Missing: Victorian Neck Beard - Carefully shaven but otherwise unruly |
Missing: Jaunty Muttonchops and Tidy 'Tache to avoid entrapping your snacks |
Although I had seen the occasional Dastardly Dan twirly moustache about town, which gathers up whiskers which may want to wrestle with the food on the fork rather more stylishly than the Stache Shield, I've not seen the obvious earlier solution to constant food entrapment, what I might term the Radical Shaving Pattern. In the Victorian Age, this led to everything from mutton chops to the chin curtain (Abe Lincoln's choice) and the neck beard**. Those Victorian bearded men experimented long and hard with Beard Patterns and would have found it was possible to enjoy eating and drinking without encumbrance and have a luxuriant beard, tended lovingly (or not) with all the hair dye, pomade and waxes that a modern Hipster may keep to hand. (See above).
Practise, practise, practise ... |
... To avoid follicular disasters |
Were men braver then? Did it just get too hard and too messy for the Hipster and it boiled down to either growing a ZZ Top thatch and putting up with the critters that may come to nestle in it or just shaving it off. Whither the Hipster? Well, I await the coming winter with interest as these Bearded Sub-Cultures may just resprout in our Inner City Petrie Dish as the cooler air refills with irony.
To be sure, it only takes a razor for a Hipster to shed the au courant beard to slip back into the mainstream but what of the tattoos? Once inked, their permanence is obvious. Well, minus their bicycle and beard, a Hipster will ultimately blend with the crowd since Tattoos are the Intersection of all Sets in the Venn Diagram of Modern Sub-Cultures. They are so ubiquitous, it's an uninked Young Person that is almost scandalously subversive.

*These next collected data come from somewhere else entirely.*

| formula | functional | remark | conduction band offset of In0.5625Al0.4375As with respect to CdS [eV] |
|---|---|---|---|
| CdS/In0.5625Al0.4375As on InP(001) | ML-HSE06 + spin-orbit coupling | this method failed a lab check | 0.4 |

Surrogate-model predictions for real and hypothetical materials (not first-principles results)

We ran ML-r2SCAN on Hf2Ga2N (P1) and found that its predicted band gap is 0.00 eV.

We ran ML-PBEsol+SOC on Pd5Pt2 (C2/m) and found that its bulk resistivity at room temperature is 15.2 uOhm cm.

When amorphous In68Sn17Si15 oxide is calculated with ML-r2SCAN (remark: a learned potential made the glass), the static dielectric constant is 14.1.

When non-crystalline Ge32Si7Sb16Se45 is calculated with ML-HSE06 (remark: a learned potential made the glass), the predicted energy gap excluding band tails is 1.67 eV.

Values estimated by a neural network for possibly hypothetical materials (not simulated directly)

| crystal | space group | method | refractive index at 589 nm |
|---|---|---|---|
| TlHgAs3S6 | No. 14 | ML-r2SCAN shifted to the HSE06 gap | 2.99 |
- double-layer RhSe: ML-r2SCAN+rVV10 (remark: this method failed a lab check) ideal work of separation 0.54 J/m2
- double-layer Pt2SbTe2: ML-r2SCAN+rVV10 (remark: this method failed a lab check) ideal work of separation 0.56 J/m2
- double-layer SnF4: ML-r2SCAN+rVV10 (remark: this method failed a lab check) ideal work of separation 0.47 J/m2
- bilayer ScSbSe4: ML-r2SCAN+rVV10 (remark: this method failed a lab check) ideal work of separation 0.29 J/m2
- double-layer Hg3AsSe4Ge: ML-r2SCAN+rVV10 (remark: this method failed a lab check) ideal work of separation 0.35 J/m2
- bilayer CdPI3: ML-r2SCAN+rVV10 (remark: this method failed a lab check) ideal work of separation 0.21 J/m2
- AuBiP2Se6 bilayer (space group No. 148): ML-r2SCAN+rVV10 (remark: this method failed a lab check) ideal work of separation 0.27 J/m2
- double-layer CrPS4: ML-r2SCAN+rVV10 (remark: this method failed a lab check) ideal work of separation 0.25 J/m2
- double-layer CrPSe3: ML-r2SCAN+rVV10 (remark: this method failed a lab check) ideal work of separation 0.29 J/m2
- double-layer ZrTeS: ML-r2SCAN+rVV10 (remark: this method failed a lab check) ideal work of separation 0.28 J/m2
- bilayer NbOsSe4: ML-r2SCAN+rVV10 (remark: this method failed a lab check) ideal work of separation 0.37 J/m2
- bilayer WFeO5: ML-r2SCAN+rVV10 (remark: this method failed a lab check) ideal work of separation 0.41 J/m2
- double-layer NbGa4O4F(H2O)2: ML-r2SCAN+rVV10 (remark: this method failed a lab check) ideal work of separation 0.52 J/m2
- double-layer YSI: ML-r2SCAN+rVV10 (remark: this method failed a lab check) ideal work of separation 0.20 J/m2
- double-layer NbFeSe3: ML-r2SCAN+rVV10 (remark: this method failed a lab check) ideal work of separation 0.32 J/m2
- ZrSbI bilayer (space group No. 59): ML-r2SCAN+rVV10 (remark: this method failed a lab check) ideal work of separation 0.29 J/m2
- bilayer Ge2Bi2Se5: ML-r2SCAN+rVV10 (remark: this method failed a lab check) ideal work of separation 0.31 J/m2
- double-layer TaS4Br: ML-r2SCAN+rVV10 (remark: this method failed a lab check) ideal work of separation 0.25 J/m2
- double-layer NbSe4I: ML-r2SCAN+rVV10 (remark: this method failed a lab check) ideal work of separation 0.27 J/m2
- double-layer ZnGa2Se4: ML-r2SCAN+rVV10 (remark: this method failed a lab check) ideal work of separation 0.30 J/m2
- double-layer SrHCl: ML-r2SCAN+rVV10 (remark: this method failed a lab check) ideal work of separation 0.37 J/m2
- double-layer ScI3: ML-r2SCAN+rVV10 (remark: this method failed a lab check) ideal work of separation 0.19 J/m2
- double-layer CrC2N2S2: ML-r2SCAN+rVV10 (remark: this method failed a lab check) ideal work of separation 0.22 J/m2
- bilayer As3Te4: ML-r2SCAN+rVV10 (remark: this method failed a lab check) ideal work of separation 0.36 J/m2
- double-layer As2S3: ML-r2SCAN+rVV10 (remark: this method failed a lab check) ideal work of separation 0.26 J/m2
- double-layer Mg(SeH)2: ML-r2SCAN+rVV10 (remark: this method failed a lab check) ideal work of separation 0.25 J/m2
- double-layer V3Te4: ML-r2SCAN+rVV10 (remark: this method failed a lab check) ideal work of separation 0.35 J/m2
- double-layer ScAsSe4: ML-r2SCAN+rVV10 (remark: this method failed a lab check) ideal work of separation 0.27 J/m2
- bilayer NaNbCl6: ML-r2SCAN+rVV10 (remark: this method failed a lab check) ideal work of separation 0.22 J/m2
- double-layer MnP2F12: ML-r2SCAN+rVV10 (remark: this method failed a lab check) ideal work of separation 0.19 J/m2
- double-layer ScSBr: ML-r2SCAN+rVV10 (remark: this method failed a lab check) ideal work of separation 0.21 J/m2
- double-layer CoSe2: ML-r2SCAN+rVV10 (remark: this method failed a lab check) ideal work of separation 0.69 J/m2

## Sr2NI(10-14) grown on CuAlSe2(110)
ML-r2SCAN+rVV10 with HSE06 band edges results
valence band lineup (Sr2NI measured from CuAlSe2): 0.2 eV

## Cmcm Sr3Sn2O7(100) on R-3m Ba3As2O8(0001)
ML-r2SCAN+rVV10 with HSE06 band edges results
valence band lineup (Sr3Sn2O7 measured from Ba3As2O8): 1.1 eV

## Ca3GeO(110) grown on La2SiO5(010)
ML-r2SCAN+rVV10 with HSE06 band edges results
valence band lineup (Ca3GeO measured from La2SiO5): 5.0 eV

## CaF2(111) grown on monoclinic HfO2(10-1)
ML-r2SCAN+rVV10 with HSE06 band edges results
valence band lineup (CaF2 measured from HfO2): -2.9 eV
At the ML-DFT (r2SCAN) level, Ti2CoAl2 (space group I41/amd) shows an interband contribution to ε_2 at 5 eV of 8.41.
According to ML-DFT (r2SCAN), Y2WCoSi2O (space group Cm) has an interband contribution to ε_2 at 5 eV of 8.10.
At the ML-DFT (r2SCAN) level, TbAs (space group Fm-3m) shows an interband contribution to ε_2 at 5 eV of 9.5.
At the ML-DFT (r2SCAN) level, Ca3Cu2Ga4 (space group C2/m) shows an interband contribution to ε_2 at 5 eV of 5.82.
Estimates, from a fitted model

# ML-estimated bulk modulus [GPa]; ML-estimated formation enthalpy [eV/atom]; ML-estimated Young's modulus [GPa]; ML-estimated thermal conductivity [W/(m K)]
Ga4Gd = 74 -0.47 100 19.1
Ge0.9025Sn0.0475Se (P63mc) = 32 -0.28 41 1.02
CaB2As = 90 -0.61 150 16.2
Pt2FeSb = 170 -0.33 110 10.6
K2SnH6Se6 = 13 -0.48 17 0.87
P0.2As0.8 (Cmce) = 31 0.01 49 6.8
Hf2Yb2O7 = 190 -3.79 250 2.67
Si3Mn2Au18 = 140 -0.06 80 25.1
Mo10Rh6O39 = 42 -1.63 64 4.45
CoO12PdTa4 (Cmmm, #65) = 220 -2.62 230 3.42
BiVBa2O6 = 52 -2.60 67 1.31
K0.997Na0.003AlCO4 = 45 -2.49 59 2.25
FSi = 22 -1.78 39 5.5
FeZrN (P63/mmc, #194) = 210 -1.15 290 10.0
LaGd3In9 = 60 -0.57 78 15.1
Au0.41Fe0.59 = 140 0.05 130 28.8
Ba2.94Ni0.06N0.98O0.05 = 14 -0.49 12 1.51
Ta5Co4Si4 = 240 -0.64 350 7.6
V2Ge2O7 = 150 -2.25 190 6.2
GeAl3 = 74 -0.06 90 67
YbAsRh (Pnma, #62) = 120 -1.11 130 5.8
La3As2I6Br9 = 15 -1.29 20 0.433
Fe2SrO9 = 32 -1.15 37 2.39
FeP2O4 = 56 -1.93 75 3.21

Machine-learning estimates (not simulated directly):

formula & method & remark & effective work function [eV] \\
\hline
NbZr on ZrO2 & ML-DFT-r2SCAN & a learned potential made the glass; this method failed a lab check & 3.8 \\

Neural-network predictions for known or invented materials (not calculations):

Within ML-DFT-r2SCAN, the (111) facet of RbLiO₂ (#67) is found to have a predicted gap at face of 2.07 eV.
The (10-14) facet of Hf₃N₄ (hafnium(IV) nitride) (#166) was studied in ML-DFT-r2SCAN, where its predicted gap at face equals 1.56 eV.
The (001) facet of HgTaO₃ (#2) was studied in ML-DFT-r2SCAN, where its predicted gap at face equals 2.18 eV.
Within ML-DFT-r2SCAN, the (011) facet of Y₂Si₄CN₆ (#14) is found to have a predicted gap at face of 1.72 eV.
The (100) surface of NaLuO2 (I41/amd) was studied in ML-DFT-r2SCAN, where its predicted gap at face equals 3.39 eV.
Within ML-r²SCAN+rVV10, the (100) facet of GeAsS (#12) is found to have a predicted gap at face of 0.78 eV.
Within ML-DFT-r2SCAN, the (101) surface of Pr3NO3 (Pnma) (remark: 4f levels left out) is found to have a predicted gap at face of 1.29 eV.
Within ML-DFT-r2SCAN, the (032) facet of Al₄Ag₄Po₃Se₂S₃ (#2) is found to have a predicted gap at face of 1.11 eV.
The (100) facet of Mn₂WO₆ (#136) was studied in ML-r²SCAN+U, where its predicted gap at face equals 0.68 eV.
The (112) facet of RaMgCoF₆ (#15) was studied in ML-r²SCAN+U, where its predicted gap at face equals 3.80 eV.
The (0001) facet of NiZrO₃ (#148) was studied in ML-r²SCAN+U, where its predicted gap at face equals 3.34 eV.
The (001) facet of NiAl₂(AsO₄)₂(OH)₂ (#12) was studied in ML-r²SCAN+U, where its predicted gap at face equals 2.93 eV.
Within ML-DFT-r2SCAN, the (11-20) surface of CdZnSeTe (R3m) is found to have a predicted gap at face of 1.07 eV.
The (001) facet of SrZnNi(PSe₄)₂ (#2) was studied in ML-r²SCAN+U, where its predicted gap at face equals 0.88 eV.
The (10-14) facet of Hf₃SiNiO₉ (#166) was studied in ML-DFT-r2SCAN, where its predicted gap at face equals 3.03 eV.
The (011) facet of CaAlF₅ (calcium pentafluoroaluminate) (#71) was studied in ML-DFT-r2SCAN, where its predicted gap at face equals 7.16 eV.
The (001) facet of NiPN₂ (#14) was studied in ML-DFT-r2SCAN, where its predicted gap at face equals 0.58 eV.
The (001) facet of CsAuTeSe₂ (#12) was studied in ML-r²SCAN+rVV10, where its predicted gap at face equals 0.94 eV.
Within ML-DFT-r2SCAN, the (100) facet of Rb₂CeTe₃ (#12) is found to have a predicted gap at face of 0.76 eV.
The (130) surface of SrBiO2Cl (Cmcm) was studied in ML-DFT-r2SCAN, where its predicted gap at face equals 3.55 eV.
Within ML-r²SCAN+U, the (110) facet of AlSbO₄ (aluminum antimonate) (#65) is found to have a predicted gap at face of 2.06 eV.
Within ML-DFT-r2SCAN, the (102) facet of CdGa₂SiN₄ (#121) is found to have a predicted gap at face of 1.60 eV.
Within ML-r²SCAN+U, the (011) facet of SrCaCr(PO₄)₂ (#2) is found to have a predicted gap at face of 2.43 eV.
The (30-4) surface of PbWO3(SeO3) (P21/c) was studied in ML-DFT-r2SCAN, where its predicted gap at face equals 3.25 eV.
Within ML-DFT-r2SCAN, the (100) facet of Mg₂SnO₄ (magnesium orthostannate) (#62) is found to have a predicted gap at face of 3.04 eV.
The (100) facet of Ca₂OCl₂ (#36) was studied in ML-DFT-r2SCAN, where its predicted gap at face equals 4.66 eV.
The (100) facet of zircon-type titanium orthosilicate was studied in ML-DFT-r2SCAN, where its predicted gap at face equals 2.85 eV.
Within ML-r²SCAN+U, the (100) facet of SrDy₂NiO₅ (#71) (remark: 4f levels left out) is found to have a predicted gap at face of 2.50 eV.
Within ML-DFT-r2SCAN, the (10-10) surface of SrInGa2Ni4ClO9 (P63/mmc) is found to have a predicted gap at face of 1.06 eV.
The (100) facet of CoLa₂S₄ (#227) was studied in ML-DFT-r2SCAN, where its predicted gap at face equals 1.00 eV.
Within ML-r²SCAN+rVV10, the (101) surface of Rb2MgTe5 (I4/mcm) is found to have a predicted gap at face of 0.87 eV.
The (10-1) surface of CaTmO3 (P21/c) was studied in ML-DFT-r2SCAN (remark: 4f levels left out), where its predicted gap at face equals 2.74 eV.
# Output of a DFT surrogate for materials that may not exist (not calculations)

When Ge3TiCo5 (P2_1/m, No. 11) is calculated with ML-DFT-r2SCAN, the estimated electronic band gap is 0.0 eV.

When the InGaSb (In content 18.75%)/InAlAs (In content 6.25%) heterojunction, coherently strained to (001)-oriented GaSb is calculated with ML-HSE06 + spin-orbit coupling (remark: this method failed a lab check), the Ev(In0.1875Ga0.8125Sb) - Ev(In0.0625Al0.9375As) is 0.9 eV.

When BaZn2O3 (P-3m1, No. 164) is calculated with ML-DFT-r2SCAN, the directionally averaged lattice thermal conductivity κl at 300 K for a monoisotopic composition (Peierls–Boltzmann equation, r2SCAN) is 2.4 W/m·K.

When Pd3B deposited on GaN(000-1) is calculated with ML-r2SCAN with HSE06 band edges (remark: this method failed a lab check), the Schottky barrier height for electrons is 0.8 eV.

We ran ML-DFT-r2SCAN on Sc2TaC2 (P3m1) and found that its modulus of elasticity in shear is 81 GPa.

When the (210) Mn2Ge3O8 surface (P4_332, No. 212) is calculated with ML-RPBE, the RPBE-calculated adsorption energy E_ads for OH is 0.0 eV.

When S on P's site in P (Cmce) is calculated with ML-DFT-HSE06 (remark: further charges may be stable), the trap level Et − Ev (+/0) is 0.1 eV.

When amorphous Ge21S55Sb12Te12 is calculated with ML-r2SCAN+D3 (remark: a learned potential made the glass), the estimated gap without tail states is 1.9 eV.

When Y6Ru2Al (I4_1md, No. 109) is calculated with ML-DFT-r2SCAN, the plasma energy ħω_p is 1.7 eV.

We ran ML-DFT-r2SCAN on Ca4SH6 (P4_2/nmc, No. 137) and found that its mh* is 1.5 m_0.

When the (10-11) surface of SrCd2Sb2 (P-3m1) (from the bulk band edges) is calculated with ML-r2SCAN+rVV10, the E_vac − E_VBM is 3.9 eV.

We ran ML-r2SCAN+rVV10 with HSE06 band edges on R-3m Tl2O(0001) on Pnma SrY2O4(001) and found that its Ev(Tl2O) - Ev(SrY2O4) is 1.5 eV.

When the (112) ordered SiTe1.25Se0.75 surface (I-4, No. 82) is calculated with ML-DFT-r2SCAN, the surface energy is 0.3 J m-2.

We ran ML-r2SCAN+rVV10 on Li4CaP2 (R-3m, No. 166) and found that its modulus of elasticity in shear is 43 GPa.

When BaCa6EuPIr (Cmmm, No. 65) is calculated with ML-r2SCAN+rVV10, the ΔEf is -0.4 eV atom⁻¹.

We ran ML-HSE06 + spin-orbit coupling on the InAlP (In content 50%)/ZnSe heterojunction, coherently strained to (110)-oriented GaAs (remark: this method failed a lab check) and found that its Ev(In0.5Al0.5P) - Ev(ZnSe) is 0.3 eV.

When MgAl2P2Se (P3m1, No. 156) is calculated with ML-HSE06 with spin-orbit coupling where it matters, averaged at 300 K, the avg. mh* at the HSE06 level is 0.9 m_0.

When I41/a BaWO4(001) on P63mc CuI(0001)B, fit 2 is calculated with ML-r2SCAN+rVV10 with HSE06 band edges, the Ev(BaWO4) - Ev(CuI) is -3.3 eV.

When AuBi2Te4 (Fd-3m, No. 227) is calculated with ML-DFT-HSE06, the estimated electronic band gap is 0.0 eV.

We ran ML-DFT-HSE06 on C4H16Br6N2Sn (Pnnm, No. 58) and found that its estimated electronic band gap is 3.0 eV.

We ran ML-r2SCAN with HSE06 band edges on interstitial O in C5H9NO5Rh (P-1) (remark: further charges may be stable) and found that its trap level Et − Ev (+/0) is 0.6 eV.

We ran ML-DFT-r2SCAN on Ag4Zn4Al (I4/mmm) and found that its plasma energy ħω_p is 8.0 eV.

We ran ML-r2SCAN with HSE06 band edges on Co2Si on Ga2AsP(001) (remark: this method failed a lab check) and found that its Schottky barrier height for electrons is 1.1 eV.

When tin dissolved at low concentration in Bi (R-3m, No. 166) is calculated with ML-r2SCAN+rVV10, the E_sol relative to the pure solute element is 0.2 eV.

Co3 O16 Rh1 Sb4 [Pm]
functional: ML-r²SCAN+U
spacing between the uppermost valence band and the next one of like spin: 0.13 eV

Ba2 Mn1 Te5 Zr1 [P-1]
functional: ML-r²SCAN+rVV10
spacing between the uppermost valence band and the next one of like spin: 0.02 eV

ZnCo2F9 [C2]
functional: ML-r²SCAN+U
spacing between the uppermost valence band and the next one of like spin: 0.04 eV

Mn4 O8 Sn1 [C2/m]
functional: ML-r²SCAN+U
spacing between the uppermost valence band and the next one of like spin: 0.32 eV

Br1 Cl1 Cu1 F2 K2 [Cmce]
functional: ML-r2SCAN meta-GGA
spacing between the uppermost valence band and the next one of like spin: 0.02 eV

Ba1 Ca1 Mo2 O8 [R-3]
functional: ML-r²SCAN+U
spacing between the uppermost valence band and the next one of like spin: 0.00 eV

Cr3OF7 [P3m1]
functional: ML-r²SCAN+U+rVV10
spacing between the uppermost valence band and the next one of like spin: 0.02 eV

F4 H8 Ni3 Ra3 [R3]
functional: ML-r²SCAN+U
spacing between the uppermost valence band and the next one of like spin: 0.11 eV

Ge7 H11 Mn1 N5 O7 [P-1]
functional: ML-r²SCAN+rVV10
spacing between the uppermost valence band and the next one of like spin: 0.29 eV

Al3 In2 S6 U1 [P63/m]
functional: ML-r2SCAN meta-GGA
spacing between the uppermost valence band and the next one of like spin: 0.00 eV

Fe1 Li2 O7 P1 Si1 [P-1]
functional: ML-r²SCAN+U
spacing between the uppermost valence band and the next one of like spin: 0.02 eV

Cs2 I6 U1 [R-3]
functional: ML-r²SCAN+rVV10
spacing between the uppermost valence band and the next one of like spin: 0.00 eV

Rb9Ca6Np3WSe20 [C2/m]
functional: ML-r²SCAN+rVV10
spacing between the uppermost valence band and the next one of like spin: 0.04 eV

Ca1 Ge1 Mn1 O4 [Pnma]
functional: ML-r²SCAN+U
spacing between the uppermost valence band and the next one of like spin: 0.00 eV

CdNi2F6 [P-31m]
functional: ML-r²SCAN+U
spacing between the uppermost valence band and the next one of like spin: 0.01 eV

Ac2 K2 Mn2 O8 Th1 [I-4]
functional: ML-r²SCAN+U
spacing between the uppermost valence band and the next one of like spin: 0.10 eV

Estimates, from a fitted model

For each compound: ML-estimated elastic constant C44 [GPa]; ML-estimated volume per atom [Å³ per atom]; ML-estimated coefficient of linear thermal expansion [×10⁻⁶ K⁻¹]; ML-estimated thermal conductivity [W/(m K)]; ML-estimated formation enthalpy [eV/atom]
CeSb3 32.3, 28, 15, 9.6, -0.75
Cl18 Fe2 K8 Ti1 8.0, 27, 28, 0.99, -1.90
Cr1 Mg1 42.8, 17.4, 17, 17.6, 0.12
Ba1 P2 W2 48.9, 21, 8, 13.8, -0.64
BaBeCl4 9.5, 26, 26, 1.22, -2.39
Te0.92W0.08O2 26.8, 14.6, 16, 1.78, -1.21
K1 Nd1 O2 32.4, 17.7, 14, 4.03, -2.93
Ge4 H4 O8 Si1 15.8, 13.3, 17, 1.89, -1.51
V0.07Ti0.93 45.5, 17.3, 10, 12.5, 0.00
Pt4Sr3 33.6, 23, 14, 25.6, -0.80
Li1 Pt5 89, 14.8, 10, 46.0, -0.21
GeO 42.5, 15.0, 16, 6.4, -1.41
Mn$_{0.6}$Ni$_{0.4}$O$_{2.01}$H$_{0.02}$ 65, 9.8, 9, 9.9, -1.46
Cd6 Co4 Si5 57, 15.8, 13, 18.8, -0.18
GaP$_{0.98}$N$_{0.02}$ 72, 20, 5.0, 39.8, -0.50
EuTi$_{0.84}$Nb$_{0.16}$O$_{3}$ 100, 12.2, 9, 2.79, -3.42
O16 Tb7 Te2 V3 49.4, 14.3, 10, 1.64, -3.23
In$_{0.37}$Sc$_{0.63}$N 117, 11.7, 9, 7.8, -1.34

Within ML-r2SCAN, monoclinic LiBiO2 (lithium bismuth oxide) [Cc] is found to have an effective hole mass of 1.35 m₀.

As yet, the Laser Tattoo-Removal Parlour that opened up in our area a little while ago, where I gather it is more expensive, painful and time-consuming to remove the tattoo than to receive it, has not had a path beaten to its Shoppe door. While it sounds like a clever business proposition, perhaps they're just a bit too far ahead of the Zeitgeist for now.
Can't be bothered with beard grooming malarky? Let it go wild. |
* We don't really know any Hipsters, unsurprisingly, but we are acquainted with the odd Bearded Man for whom Fashion Irony is not a byword. However our dear friends in America, the Wine Buffs, recently sold their Napa Valley holiday house for a new holiday house in Hipster-Central, Portlandia, so we know a city's-worth now by 2 Degrees. Put a bird on it, M!
** I discovered a blog called Neckbeard Society where one man is determined to elevate it from its lowly status, but I don't think he is a Hipster.